* Problem requirements
From the listing below, copy only the lines running from the line that contains "Task: estimate the hybrid" to the line that contains "Q: What does r²SCAN+rVV10 give for HgSnAs2", both included.

* Data to examine

TiTa5 intermetallic in P21/m by r²SCAN -> σ_abs/V for a small spherical nanoparticle in water at λ = 400–700 nm 20 μm²/μm³, σ_abs/V for a small spherical nanoparticle in water at λ = 700–1350 nm 3.3 μm²/μm³
SrPdSbO6 in P312 by r²SCAN -> σ_abs/V for a small spherical nanoparticle in water at λ = 400–700 nm 3.2 μm²/μm³, σ_abs/V for a small spherical nanoparticle in water at λ = 700–1350 nm 5.7 μm²/μm³
MgPtCuAu intermetallic in Pmmm by r²SCAN -> σ_abs/V for a small spherical nanoparticle in water at λ = 400–700 nm 19 μm²/μm³, σ_abs/V for a small spherical nanoparticle in water at λ = 700–1350 nm 3.8 μm²/μm³
Ir5Ga4Al intermetallic in P4/mmm by r²SCAN -> σ_abs/V for a small spherical nanoparticle in water at λ = 400–700 nm 15 μm²/μm³, σ_abs/V for a small spherical nanoparticle in water at λ = 700–1350 nm 6.0 μm²/μm³
Ta2NbMo3 in P4/mmm by r²SCAN -> σ_abs/V for a small spherical nanoparticle in water at λ = 400–700 nm 13 μm²/μm³, σ_abs/V for a small spherical nanoparticle in water at λ = 700–1350 nm 4.0 μm²/μm³
Ca2Pd2AgIn5 in P4/mbm by r²SCAN -> σ_abs/V for a small spherical nanoparticle in water at λ = 400–700 nm 23 μm²/μm³, σ_abs/V for a small spherical nanoparticle in water at λ = 700–1350 nm 3.4 μm²/μm³
CaSn2Bi2 intermetallic in R-3m by r2SCAN+rVV10 -> σ_abs/V for a small spherical nanoparticle in water at λ = 400–700 nm 7.0 μm²/μm³, σ_abs/V for a small spherical nanoparticle in water at λ = 700–1350 nm 2.4 μm²/μm³
SrAg5Al7 intermetallic in Imm2 by r²SCAN -> σ_abs/V for a small spherical nanoparticle in water at λ = 400–700 nm 10 μm²/μm³, σ_abs/V for a small spherical nanoparticle in water at λ = 700–1350 nm 3.6 μm²/μm³
La2Ni4GeP3 in P4mm by r²SCAN -> σ_abs/V for a small spherical nanoparticle in water at λ = 400–700 nm 19 μm²/μm³, σ_abs/V for a small spherical nanoparticle in water at λ = 700–1350 nm 6.4 μm²/μm³
Zr4InC2 (zirconium indium carbide) in R-3m by r²SCAN -> σ_abs/V for a small spherical nanoparticle in water at λ = 400–700 nm 15 μm²/μm³, σ_abs/V for a small spherical nanoparticle in water at λ = 700–1350 nm 6.0 μm²/μm³
Pr2Mo2C3 (praseodymium molybdenum carbide) in P21/c by r²SCAN -> σ_abs/V for a small spherical nanoparticle in water at λ = 400–700 nm 14 μm²/μm³, σ_abs/V for a small spherical nanoparticle in water at λ = 700–1350 nm 5.7 μm²/μm³
CaInSn4 intermetallic in Cmmm by r²SCAN -> σ_abs/V for a small spherical nanoparticle in water at λ = 400–700 nm 8.1 μm²/μm³, σ_abs/V for a small spherical nanoparticle in water at λ = 700–1350 nm 1.9 μm²/μm³
La2IrGe3 in Fmmm by r²SCAN -> σ_abs/V for a small spherical nanoparticle in water at λ = 400–700 nm 13 μm²/μm³, σ_abs/V for a small spherical nanoparticle in water at λ = 700–1350 nm 5.3 μm²/μm³
CuSe in Cmcm by r2SCAN+rVV10 -> σ_abs/V for a small spherical nanoparticle in water at λ = 400–700 nm 20 μm²/μm³, σ_abs/V for a small spherical nanoparticle in water at λ = 700–1350 nm 17 μm²/μm³
ScRhIrZn intermetallic in Pmmm by r²SCAN -> σ_abs/V for a small spherical nanoparticle in water at λ = 400–700 nm 14 μm²/μm³, σ_abs/V for a small spherical nanoparticle in water at λ = 700–1350 nm 7.2 μm²/μm³
La6GaSn intermetallic in P4/mmm by r²SCAN -> σ_abs/V for a small spherical nanoparticle in water at λ = 400–700 nm 17 μm²/μm³, σ_abs/V for a small spherical nanoparticle in water at λ = 700–1350 nm 3.7 μm²/μm³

RPBE + a Boltzmann size-effect model gives niobium tin carbide MAX phase (grain-boundary-free, perfectly rough surfaces (p = 0), orientationally averaged) (remark: not checked against measurements; its bulk resistivity comes from a calculation that missed its lab check) a square-wire resistivity at 295 K and 5 nm linewidth of 43.9 μΩ cm, a square-wire resistivity at 295 K and 10 nm linewidth of 31.0 μΩ cm, a square-wire resistivity at 295 K and 20 nm linewidth of 24.6 μΩ cm and a square-wire resistivity at 295 K and 50 nm linewidth of 21.0 μΩ cm.
r²SCAN + a Boltzmann size-effect model gives Al₃Cu₂ (P-3m1, no. 164) (single-crystalline, (0001) top surface, in-plane current with I ⟂ [11-20], specularity parameter p = 0 at all surfaces) (remark: not checked against measurements; its bulk resistivity comes from a calculation that missed its lab check) a square-wire resistivity at 295 K and 5 nm linewidth of 34.6 μΩ cm, a square-wire resistivity at 295 K and 10 nm linewidth of 20.3 μΩ cm and a square-wire resistivity at 295 K and 20 nm linewidth of 13.0 μΩ cm.
r²SCAN + a Boltzmann size-effect model gives Cu2TiAl (Fm-3m) ((001) top surface, current in that plane and perpendicular to [110], single crystal with fully diffuse surfaces) (remark: not checked against measurements; its bulk resistivity comes from a calculation that missed its lab check) a square-wire resistivity at 295 K and 5 nm linewidth of 40.2 μΩ cm, a square-wire resistivity at 295 K and 10 nm linewidth of 27.0 μΩ cm and a square-wire resistivity at 295 K and 20 nm linewidth of 20.7 μΩ cm.
r²SCAN + a Boltzmann size-effect model predicts that C40 TaSi2 (P6222) ((0001) top surface, current in that plane and perpendicular to [11-20], single crystal with fully diffuse surfaces) (remark: not checked against measurements; its bulk resistivity comes from a calculation that missed its lab check) has a square-wire resistivity at 295 K and 5 nm linewidth of 75.4 μΩ cm, a square-wire resistivity at 295 K and 10 nm linewidth of 55.6 μΩ cm and a square-wire resistivity at 295 K and 20 nm linewidth of 46.0 μΩ cm.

First-principles data

Task: estimate the hybrid DFT (HSE06) result for monoclinic K2NaYF6 (potassium sodium yttrium fluoride) (space group P2_1/c).
Answer: calculated Eg^dir 9.18 eV

Q: What does r²SCAN+rVV10 give for HgSnAs2 (space group P-4m2) (face: (0 0 1))?
A: The weighted surface energy of the Wulff shape is 0.45 J m⁻², the fractional area of the dominant set of symmetry-equivalent faces on the Wulff polyhedron is 42 %, the flatness of the crystal's equilibrium form is 1.59, the degree of elongation of the equilibrium particle shape is 1, the equilibrium morphology sphericity is 0.87 and the 5 nm particle formation energy is 0.094 eV atom⁻¹.

Q: What does r²SCAN+rVV10 give for orthorhombic RbKBeSiSe4 (space group F222)?
A: The G is 10 GPa and the Young's modulus (Y) is 26 GPa.

Task: estimate the DFT (r2SCAN) result for tetragonal Sr2AgSF3 (space group P4/nmm).
Answer: formation energy from the elements -3.11 eV atom⁻¹

Task: estimate the evGW0 from r²SCAN result for hexagonal GeSi6C7 (space group P6_3).
Answer: minimum direct band gap (evGW0) 4.06 eV

Q: What does r²SCAN+U give for MnTi2O6 (space group C2/m)?
A: The bulk modulus is 192 GPa.

Task: estimate the DFT (r2SCAN) result for trigonal Ti3C2O (space group P-3m1).
Answer: net magnetization 0.00 Bohr magnetons per atom

Q: What does DFT (r2SCAN) give for Ti6Ga2Ge4C3 (space group C2/c)?
A: The bulk modulus is 139 GPa.

Q: What does DFT (r2SCAN) give for V_S× in orthorhombic K2Sr2NiAs2S2 (space group Cmcm) (μ_S at the S-rich limit)?
A: The formation enthalpy is 4.63 eV.

Task: estimate the DFT (r2SCAN) result for LiCo2Ge (space group Fm-3m).
Answer: maximum local magnetic moment 0.60 μB, spontaneous magnetization 0.00 T, modulus of the electron spin polarization P(EF) 0.00 % and energy gain of the FM state over the most stable alternative spin configuration -6 meV per magnetic atom

Q: What does r²SCAN+rVV10 give for tetragonal Ag2MgGeS4 (space group I-4)?
A: The net magnetization is 0.00 Bohr magnetons per atom.

Q: What does r²SCAN+rVV10 give for the (0001) surface of Ge4As2Te7 (space group R-3m)?
A: The VBM depth below vacuum is 4.48 eV.

Task: estimate the PBEsol, at the ground state's structure result for Gd4Lu2Al9SiO23N (space group C2) (site: Gd1).
Answer: estimated depth of the Ce³⁺ 5d level below the conduction band edge 0.62 eV

Q: What does DFT (r2SCAN) give for hexagonal TiNiSi (titanium nickel silicide) (space group P-62m)?
A: The V/N is 12.9 Å³/atom.
Measurements on TiNiSi (Pnma) find a volume of 13.19 Å³/atom (diffraction).

Q: What does DFT (r2SCAN) give for tetragonal HfNbC2 (hafnium niobium carbide) (space group P4/mmm)?
A: The bulk modulus is 279 GPa.

Task: estimate the r²SCAN+rVV10 result for monoclinic SiBAsO6 (space group C2).
Answer: V/N 11.9 Å³/atom

Task: estimate the r²SCAN+rVV10 result for the monoclinic Cd4(NO3)F7 (0 0 1) surface (space group C2/m).
Answer: semilocal IP 8.31 eV and electron affinity (semilocal DFT) 6.69 eV

Q: What does r²SCANh give for Li12Ge2S5 (space group R-3m)?
A: The formation energy from the elements is -1.26 eV atom⁻¹.

Q: What does DFT (r2SCAN) give for the (101) surface of Ba2ZnN2 (space group I4/mmm)?
A: The surface energy γ is 0.59 J m⁻².

Task: estimate the DFT (r2SCAN) result for the (211) surface of A15 Nb3Ge (space group Pm-3n).
Answer: surface energy γ 1.99 J m⁻²

Q: What does Slack's formula on r²SCAN+rVV10's elastic constants give for triclinic Cs2TlBiSe3 (cesium thallium bismuth selenide) (space group P-1)?
A: The κL (Slack, 300 K) is 0.1 W m⁻¹ K⁻¹.

Q: What does r²SCAN+D4 give for Ti2Nb4N3Cl4F2 (space group C2/m)?
A: The formation energy from the elements is -1.75 eV atom⁻¹.

Task: estimate the DFT (r2SCAN) result for SrTaO3 (space group I4/mcm).
Answer: calculated energy band gap 0.00 eV

Q: What does r²SCANh give for Ba14PbBi6In6UO42 (space group R-3)?
A: The formation energy from the elements is -2.25 eV atom⁻¹.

Compound; Space group; Functional; Remark; V/N [A^3/atom]
infinite-layer SrCuO2; P4/mmm; PBEsol; -; 13.0
rubidium potassium arsenide RbK5As2; P3m1, No. 156; MACE-MPA-0 (machine-learned potential); -; 38.7
cesium nickel hydride Cs2NiH4; I4/mmm, No. 139; PBEsol; -; 22.0
yttrium iron carbide YFeC2; Amm2, No. 38; HSE03; doubtful; 12.5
DFT results

We ran PET-OMat-S (machine-learned potential) on InMg2O6Sb (R3, #146) and found that its bulk elastic modulus is 146 GPa.
We ran SOGGA11 on As4HfRh4Ti3 (P-43m, #215) and found that its bulk elastic modulus is 158 GPa.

With PBE, we obtain for InRu₂Zr in Fm3̄m, No. 225 an atomic volume of 17.1 Å³ per atom.
Calculations on HAsO₃ (arsenenic acid) in P4₂nm, No. 102 with r2SCAN+rVV10 yield an atomic volume of 8.1 Å³ per atom.
With r2SCAN, we obtain for Ba₄InNbO₈ in I4₁/amd, No. 141 an atomic volume of 16.6 Å³ per atom.
With r2SCAN+U, we obtain for MnO₂ (manganese(IV) oxide) in P3̄1m, No. 162 an atomic volume of 9.0 Å³ per atom. In experiments on MnO2 (P42/mnm), the volume is 9.25 Å³/atom (diffraction).
Calculations on Cr₂N₃P in Cmc2₁, No. 36 with r2SCAN yield an atomic volume of 10.4 Å³ per atom.
With PBE, we obtain for NdSiTe₃ in R3̄, No. 148 an atomic volume of 38.5 Å³ per atom.
With r2SCAN+U, we obtain for VO₂ (vanadium(IV) oxide) in Amm2, No. 38 an atomic volume of 9.9 Å³ per atom. Measurements on VO2 (P21/c) find a volume of 9.79 Å³/atom (diffraction).
Calculations on CsO₂ (caesium superoxide) in Fmmm, No. 69 with r2SCAN+U yield an atomic volume of 24.0 Å³ per atom. In the lab, CsO2 (I4/mmm) shows a volume of 24.55 Å³/atom (diffraction).
With PBE, we obtain for rhombohedral K₂O₃Sn₂ an atomic volume of 22.5 Å³ per atom. As measured, it has a volume of 21.28 Å³/atom (diffraction).
Calculations on Cl₄CoCs₅F₄ in Cmmm, No. 65 with r2SCAN yield an atomic volume of 29.6 Å³ per atom.
With r2SCAN+U, we obtain for Fe₅Li₄O₂₀Rb₁₀ in Cmc2₁, No. 36 an atomic volume of 16.8 Å³ per atom.
Calculations on CuO₅Ti₂ in C2/c, No. 15 with r2SCAN+U yield an atomic volume of 10.6 Å³ per atom.
Calculations on Ge₂K₃Rh₆Sb₄ in I4/mmm, No. 139 with PBEsol yield an atomic volume of 23.1 Å³ per atom.
With r2SCAN+rVV10, we obtain for Cs2Be2O(P2O7) in C2/m an atomic volume of 14.1 Å³ per atom. Measurements on Cs2Be2O(P2O7) (Pnma) find a volume of 14.15 Å³/atom (diffraction).
With PBE+U, we obtain for Cr4O5(OH)3 in Pm an atomic volume of 8.4 Å³ per atom.
Calculations on Be₂C₂Lu in P3̄m1, No. 164 with r2SCAN yield an atomic volume of 9.9 Å³ per atom.
With r2SCAN, we obtain for HLu₂NbO₆ in P2/c, No. 13 an atomic volume of 11.2 Å³ per atom.
Calculations on UO2(O2)·2H2O in Pnma with r2SCAN+rVV10 yield an atomic volume of 10.8 Å³ per atom.
Calculations on Cl₆Cs₂LiSc in Fm3̄m, No. 225 with PBE0 yield an atomic volume of 27.5 Å³ per atom. Experimentally, Cl6Cs2LiSc (R-3m) has a volume of 27.66 Å³/atom (diffraction).
With r2SCAN, we obtain for B₃Li in P4/mbm, No. 127 an atomic volume of 9.2 Å³ per atom.
Calculations on BMnNdNi₃ in P6/mmm, No. 191 with r2SCAN yield an atomic volume of 13.4 Å³ per atom.
With r2SCAN, we obtain for PbTh in P4/mmm, No. 123 an atomic volume of 30.3 Å³ per atom. In the lab, PbTh (I41/amd) shows a volume of 29.15 Å³/atom (diffraction).
Calculations on Li₂SmTl₄ in Pmma, No. 51 with r2SCAN yield an atomic volume of 23.8 Å³ per atom.
With PBE, we obtain for Fe2NiBe3 in P63/mmc an atomic volume of 9.2 Å³ per atom.
Calculations on MnN₄Zr₃ in Pm3̄m, No. 221 with r2SCAN yield an atomic volume of 11.8 Å³ per atom.
Calculations on Br₄H₂Sr₃ in P2₁/m, No. 11 with PBE yield an atomic volume of 26.6 Å³ per atom.
With r2SCAN+U+rVV10, we obtain for Br₆MnNiTl₂ in P4/mbm, No. 127 an atomic volume of 27.4 Å³ per atom.
With r2SCANh, we obtain for H₄Na₂Pt in I4/mmm, No. 139 an atomic volume of 12.8 Å³ per atom. As measured, it has a volume of 13.49 Å³/atom (diffraction).
With r2SCAN+rVV10, we obtain for Cs₂F₂O₂Sn in I4/mmm, No. 139 an atomic volume of 18.3 Å³ per atom.
With r2SCAN, we obtain for CoMnNi in P4/nmm, No. 129 an atomic volume of 11.8 Å³ per atom.
With PBE, we obtain for CaB₂O₄ (calcium metaborate) in Cc, No. 9 an atomic volume of 9.2 Å³ per atom. Experimentally, CaB2O4 (Pccn) has a volume of 10.35 Å³/atom (diffraction).
Calculations on O₃Rb₄Zn in C2/c, No. 15 with PBE yield an atomic volume of 24.1 Å³ per atom.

DFT results

When the (0001) surface of Re2C (P63/mmc) is calculated with r²SCAN, the surface energy is 3.69 J/m2.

Calculated properties

In1 Te1 Tl1 (P-3m1), wavelength: 633, thickness: 10 | DFT (PBEsol) | smallest eigenvalue of the plasma frequency tensor: 3.32 eV | reflectivity R(λ = 633 nm): 65 % | plasmonic figure of merit −ε′/ε″ at 633 nm: 0.00 | lightness L*: 86 | a* (redness/greenness): -1 | CIELAB yellow-blue coordinate b*: 2
Ca5 O2 Sb2 (P4/mmm) | G0W0 with spin-orbit coupling | theoretical bandgap energy: 1.9 eV
actinium(III) chloride (P63/m) | r²SCANh | theoretical bandgap energy: 6.4 eV
Be1 Si1 Th1 (I41md) | DFT (PBEsol) | formation energy: -0.6 eV per atom
Ba1 Te2 Y1 (R-3m) | r²SCAN+rVV10, for the best-conducting or the mean polarisation | lowest plasmon resonance energy (max-conductivity or avg. polarization): 1.56 eV
Cs2HgF4 (I4/mmm) | G₀W₀@r²SCAN (with r²SCAN's spin-orbit coupling added) | theoretical spin-orbit-corrected G0W0 minimum direct gap: 6.39 eV | theoretical difference between the direct and fundamental band gaps (G0W0+SOC): 1.67 eV
Li1 O6 Sb1 Te1 (R3) | DFT (r2SCAN) | electron DOS mass: 0.53 mₑ | smallest principal value of the conduction-band effective mass tensor: 0.42 mₑ | electron effective mass in the heaviest direction: 0.62 mₑ | CB to CB+1 separation ΔE at the CBM k-point: 5.00 eV | valence-band DOS effective mass: 10.74 mₑ | minimum eigenvalue of the hole effective-mass tensor: 2.97 mₑ
Ac1 Na1 O2 (R-3m) | DFT (r2SCAN) | static dielectric constant κ: 22
La1 Os2 P1 Si1 (I4mm) | optB86b-vdW | volume: 17 A^3/atom
CaGeN2 (Pna21) | DFT (r2SCAN) | CBM effective mass: 0.35 mₑ
Hf2 Pd1 Sb3 (P-4m2) | DFT (r2SCAN) | volume: 22 A^3/atom
Ti4Mo3Zn (P4/mmm) | DFT (r2SCAN) | mass density: 7.20 g/cm^3 | energy of cohesion: 4.74 eV per atom | DOS at E_F: 1.326 per eV per atom
Mg2 Rh1 Si1 (F-43m) | r²SCAN, for the best-conducting or the mean polarisation (remark: above a zero of ε1 at 1.56 eV that is too damped to count) | lowest plasmon resonance energy (max-conductivity or avg. polarization): 16.65 eV
Hg1 Na2 S2 (P21/c) | r²SCAN+rVV10 | formation energy: -0.9 eV per atom
B2 U1 W1 (Pnma) | DFT (r2SCAN) | formation energy: -0.3 eV per atom
cesium metaniobate (C2/m) | hybrid DFT (HSE06) | theoretical E_g (direct): 4.41 eV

* Completed exercise
Task: estimate the hybrid DFT (HSE06) result for monoclinic K2NaYF6 (potassium sodium yttrium fluoride) (space group P2_1/c).
Answer: calculated Eg^dir 9.18 eV

Q: What does r²SCAN+rVV10 give for HgSnAs2 (space group P-4m2) (face: (0 0 1))?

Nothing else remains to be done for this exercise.